> [GIVEN TEXT]:
'''

The Italian, he said, was an autocrat. He would not indulge or understand players, he added, inviting readers to draw a comparison with Hughes himself.

Some 36 hours later, City beat Manchester United 6-1 at Old Trafford. Not for the last time, Hughes's timing and judgement were made to look similarly, and seriously, flawed.

Advance 13 months and Mancini sits at the top of the Premier League table while Hughes props it up.

If the theme of the Welshman's managerial career is trying to recreate what he lost on that December day in 2009 when City dismissed him, the common denominators with his reign at Etihad Stadium are unwanted.

At Queens Park Rangers, too, he may soon lose his job. As at City, he squandered too much money on misjudged signings. After spending the Christmas of 2008 in the relegation zone with City, he has now taken up permanent residence there.

And yet, should his traumatic 10-month spell at Loftus Road be ended shortly, every analysis of his time at QPR is likely to feature two quotes.

The first, when Hughes resigned as the manager of Fulham in June 2011, was his explanation that he was an "ambitious" manager. The implication was that homely Fulham were not good enough for him.

Fast-forward to the present day and Fulham are in the upper half of the Premier League. Hughes, meanwhile, chased the money, joining cash-rich QPR.

And when, despite a defeat that resulted in City's crowning as the Premier League champions in May, QPR survived relegation, Hughes promptly promised they would not be in the same position again. Cue recent quips that they won't: instead of battling relegation on the final day of the season, the thinking goes, they will already be down.

Because QPR have two points fewer than Derby County, statistically the worst team in Premier League history, did at the same stage of the 2007/08 season. And yet, before Saturday's defeat to Southampton, Hughes still insisted he was targeting a top-half finish.

It invited the question of when and where a pragmatist was transformed into a dreamer, just as one of the most admired managers in the game became one of the most derided. Because the difference between Hughes's seemingly inflated opinion of himself and others' diminishing opinion of him has rarely been greater.

After Southampton, a side without a point on their travels, recorded an emphatic win at Loftus Road, Hughes acknowledged: "We have to accept that we're in danger of going down."

It was a statement of the obvious. It was also a conclusion others reached weeks ago.

When the Loftus Road crowd have decided, as they chanted, that some of their players are only at the club for the money, they were only echoing the thoughts of the others. It can feel as though there are African countries with a GDP lower than QPR's wage bill.

So when Hughes claimed, as he did in a newspaper column on Saturday, that QPR have raised expectations, it is through expenditure, not actual achievements. He inherited a team 17th in the league and, with a run of four points from 12 games, has taken them to 20th.

While Hughes's reputation is in ruins, he appears to have forgotten how he made his name.

At Blackburn Rovers, he discovered comparative unknowns such as Ryan Nelsen and Christopher Samba, who were acquired for bargain prices, and plucked hungry players from other clubs' reserves, such as Stephen Warnock and David Bentley. He built from the back, forged a team with a formidable spirit and irritated his superiors because his side were so hard to beat.

'''

According to the text about Hughes's managerial career, in which month and year did he resign as the manager of Fulham?

> [GIVEN MATERIAL]:
'''

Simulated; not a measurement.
{"formula": "Sc2O2Te", "space_group": "I4/mmm", "property": "Seebeck coefficient against doping and temperature", "of": {"carriers": "holes"}, "method": {"name": "Boltzmann equation at a constant relaxation time, on r²SCAN's bands with spin–orbit coupling", "program": "The DFT code and BoltzTraP2 26.3.1", "known_error": "In our tests on 18 doped crystals with gaps under 1 eV in r²SCAN, it missed 76 measured coefficients by 24 μV/K in the median, and nine in ten by under 100."}, "notes": ["BoltzTraP2 interpolated the bands from 702 k-points that symmetry leaves distinct, and misses further points near the edges by about 1 meV.", "The undoped values hang on the gap, and the coefficient above all on the assumption that electrons and holes have the same relaxation time.", "Each mass is that of one parabolic band with as many holes and the same conductivity or Seebeck coefficient. Those are of the holes alone, and count the undoped crystal's own among them.", "While one sign of carrier conducts, the coefficient depends on how the relaxation time changes with energy, and not on its length. The second set of values has scattering in proportion to the density of states, which in doped crystals missed measurements by more, nearly always falling short, and sometimes had the wrong sign.", "The highest power factor is sought among the dopings of 10¹⁷ to 10²¹ per cm³ that give the coefficient the carriers' own sign, and leave the Fermi level within 0.5 eV of the gap.", "Doping only moves the Fermi level in the static crystal's bands, which is crude at 10²¹ per cm³. Phonon drag and polarons are left out, and whether the crystal can be so doped or so heated isn't calculated."], "caution": "Some of these results are doubtful; see the notes after them.", "values": {"net_doping_per_cm3": [1e+18, 1e+19, 1e+20, 1e+21], "seebeck_coefficient_microvolt_per_K": {"300 K": [598, 408, 212, 48], "600 K": [281, 347, 273, 91], "900 K": [212, 227, 269, 124]}, "seebeck_coefficient_with_scattering_by_density_of_states_microvolt_per_K": {"300 K": [575, 384, 197, 42], "600 K": [282, 341, 260, 78], "900 K": [203, 217, 254, 105]}, "seebeck_coefficient_by_axis_microvolt_per_K": {"a": {"300 K": [599, 408, 213, 48], "600 K": [280, 347, 273, 91], "900 K": [211, 226, 269, 124]}, "c": {"300 K": [584, 393, 199, 41], "600 K": [350, 373, 260, 80], "900 K": [282, 287, 272, 112]}}, "conductivity_over_relaxation_time_1e18_per_ohm_m_s": {"300 K": [0.07, 0.69, 6.8, 64], "600 K": [0.81, 1.1, 6.7, 63], "900 K": [3.8, 4.0, 7.8, 61]}, "conductivity_over_relaxation_time_by_axis_1e18_per_ohm_m_s": {"a": {"300 K": [0.1, 1.0, 10, 94], "600 K": [1.2, 1.7, 9.8, 93], "900 K": [5.6, 6.0, 12, 91]}, "c": {"300 K": [0.004, 0.039, 0.38, 2.9], "600 K": [0.038, 0.056, 0.34, 2.8], "900 K": [0.16, 0.17, 0.36, 2.7]}}, "undoped_seebeck_coefficient_microvolt_per_K": {"300 K": 437, "600 K": 267, "900 K": 210}, "undoped_seebeck_coefficient_with_scattering_by_density_of_states_microvolt_per_K": {"300 K": 463, "600 K": 270, "900 K": 201}, "undoped_seebeck_coefficient_by_axis_microvolt_per_K": {"a": {"300 K": 436, "600 K": 266, "900 K": 209}, "c": {"300 K": 479, "600 K": 343, "900 K": 282}}, "undoped_conductivity_over_relaxation_time_1e18_per_ohm_m_s": {"300 K": 0.011, "600 K": 0.79, "900 K": 3.8}, "undoped_conductivity_over_relaxation_time_by_axis_1e18_per_ohm_m_s": {"a": {"300 K": 0.016, "600 K": 1.2, "900 K": 5.6}, "c": {"300 K": 0.00062, "600 K": 0.037, "900 K": 0.16}}, "undoped_carriers_of_each_sign_per_cm3": {"300 K": 1.2e+17, "600 K": 9.3e+18, "900 K": 4.6e+19}, "fermi_level_below_the_valence_band_top_eV": {"300 K": [-0.12, -0.06, 0.01, 0.16], "600 K": [-0.17, -0.15, -0.04, 0.16], "900 K": [-0.17, -0.16, -0.09, 0.14]}, "conductivity_mass_in_electron_masses": {"300 K": [0.41, 0.41, 0.41, 0.44], "600 K": [0.43, 0.43, 0.43, 0.45], "900 K": [0.44, 0.44, 0.44, 0.46]}, "seebeck_mass_in_electron_masses": {"300 K": [2.4, 2.4, 2.3, 1.6], "600 K": [2.0, 2.0, 1.9, 1.6], "900 K": [1.8, 1.8, 1.8, 1.6]}, "highest_power_factor_over_relaxation_time_1e10_W_per_m_K2_s": {"300 K": 33, "600 K": 66, "900 K": 100}, "doping_at_that_power_factor_per_cm3": {"300 K": 2e+20, "600 K": 4e+20, "900 K": 6e+20}, "seebeck_coefficient_at_that_power_factor_microvolt_per_K": {"300 K": 165, "600 K": 166, "900 K": 162}, "gap_of_these_bands_eV": 0.36}, "structure": {"cell": {"a": 3.712, "c": 11.776}, "sites": [["Sc", "4e", 0, 0, 0.3325], ["O", "4d", 0, 0.5, 0.25], ["Te", "2a", 0, 0, 0]], "relaxed_in": "r²SCAN", "starting_structure": "a calculated one from the Alexandria database"}, "ground_state": {"method": "r²SCAN", "program": "dft", "energy_above_hull_meV_per_atom": 47, "magnetic_order": "none"}, "notes_on_the_results": {"notes": ["The undoped crystal's own electrons and holes change the coefficient by 10 μV/K or more up to 10¹⁹ per cm³ at 600 K and up to 10²⁰ at 900 K, and the second set's often at heavier doping and lower temperature too. Those values hang on the gap, and on giving electrons and holes the same relaxation time. r²SCAN usually makes a gap too narrow. HSE06 gives these bands a gap of 0.55 eV.", "The bands have a gap of 0.36 eV, against a gap of 0.36 eV without spin–orbit coupling.", "Within 0.3 eV of their top, the valence bands have maxima at a point near k = (0.44, 0, 0) (4 valleys). Here k is in the reciprocal axes of the conventional cell. Valleys with a barrier of under 15 meV between them count as one.", "The values without an axis are for grains of all orientations side by side. It can conduct under 5% as well along c as it does at best, so the coefficient there is of little use, and a few carriers of the other sign can set it.", "The remaining notes are on the crystal's structure and ground state.", "Learned potentials relaxed some other structures of this formula and put them higher, and DFT didn't calculate them, so one may still be lower.", "In r²SCAN, a gap as narrow as this crystal's is often half the real one, or less."]}, "run_times": {"this_property": ["r²SCAN+SOC single point with band energies (5 atoms, 243 k-points, bands at 60 k-points): 17 s on 4 vCPUs (Intel Xeon).", "r²SCAN+SOC single point with band energies, 3 runs (5 atoms, 243 k-points): from 6 s to 9 s (both of those: bands at 252 k-points) on 16 vCPUs, summing to 22 s.", "BoltzTraP2, band interpolation and Boltzmann transport (5 atoms, 5 bands, 702 irreducible k-points): 27 s on 4 vCPUs (Intel Xeon).", "BoltzTraP2, band interpolation and search for valleys (5 atoms, 5 bands, 702 irreducible k-points): 25 s on 4 vCPUs (Intel Xeon).", "Together these used 10 vCPU-minutes."]}}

'''

> [RESULT BELOW]:
June 2011